After Roosevelt signed an executive order setting aside land in the Benguet region of the Philippines for a military reservation under the United States Army, Camp John Hay of Baguio City was established on October 25, 1903 and named in his honor. It was re-designated John Hay Air Base in 1955. The base was used for rest and recreation for U.S. military personnel and the dependents of U.S. military personnel in the Philippines as well as Department of Defense employees and their dependents. The 690-hectare property was finally turned over to the Philippines 1991 upon the expiration of the R.P.-U.S. Bases Agreement. Since 1997 it has been in the hands of a private developer, on a long term lease, which has transformed the property into a world class resort.

Hay was a close friend of Henry Brooks Adams, American historian and author. In 1884, architect Henry Hobson Richardson designed adjoining townhouses for Hay and Adams on Lafayette Square in Washington, D.C.. The houses were demolished in 1927 and the site is now occupied by the Hay-Adams Hotel.

Brown University's John Hay Library housed the entire library collection from its construction in 1910 until the John D. Rockefeller, Jr. Library was built in 1964. In 1971, when physical science materials were transferred to the new Sciences Library, the John Hay Library became exclusively a repository for the library's Special Collections.

Hay's New Hampshire estate has been conserved as part of the John Hay National Wildlife Refuge, the Society for the Protection of New Hampshire Forests' John Hay Land Studies Center, and the Garden Conservancy's Fells Reservation. The Fells, a local nonprofit organization that has maintained and managed the John Hay Estate on Lake Sunapee for over a decade, acquired the northern half of the property from the US Fish and Wildlife Service on March 25, 2008.
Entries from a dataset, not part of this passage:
Calculated properties

Q: What does DFT (PBEsol) give for α-SnS (biaxially strained by +3% in the (001) plane)?
A: The total energy per atom referenced to zero strain is 6.520 meV per atom and the avg. in-plane stress (+ = tension) is 1.443 GPa.

Q: What does HSE06+D3(BJ) give for Ti2PtS4Se2 in P3m1?
A: The atomic volume is 18.9 Å³/atom.

Q: What does HSE06 hybrid DFT give for trigonal AgNi2InSb in P3m1 (cell parameters taken from CoNi2InSb)?
A: The computed energy band gap is 0.00 eV.

Q: What does rev-vdW-DF2 give for rhombohedral ZrTeHBr in R3m?
A: The atomic volume is 21.0 Å³/atom.

Task: estimate the HSE06 hybrid DFT result for trigonal V2TiSiC4 in P3m1 (cell parameters taken from Ta2TiSiC4).
Answer: lowest zone-center optical phonon frequency (negative if imaginary) 112.0 cm^-1

Task: estimate the GFN1-xTB (tight binding) result for tetragonal ZrTi4C5 in I4/m.
Answer: atomic volume 10.2 Å³/atom

Q: What does DFT-LDA give for triclinic AgAlCl3Br in P1 (cell parameters taken from AgGaCl3Br)?
A: The computed energy band gap is 3.08 eV.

Hay and Abraham Lincoln are depicted in a larger-than-life bronze sculpture by Mark Martino, entitled A Learning Moment, in the Sesquicentennial Plaza at Carthage College. Hay was an alumnus of the Illinois State University in Springfield (previously Hillsboro College), which later became Carthage College when it moved to Carthage, IL in 1870.

Personal life

 

Hay married Clara Louise Stone, with whom he had four children. They are buried together in Lake View Cemetery in Cleveland, Ohio. [6] [7] Their daughter Alice Evelyn Hay married New York politician James Wolcott Wadsworth Jr. Their daughter Helen Julia Hay, a writer and poet, married Payne Whitney of the influential Whitney family; their children were U.S. ambassador John Hay Whitney and Joan Whitney Payson.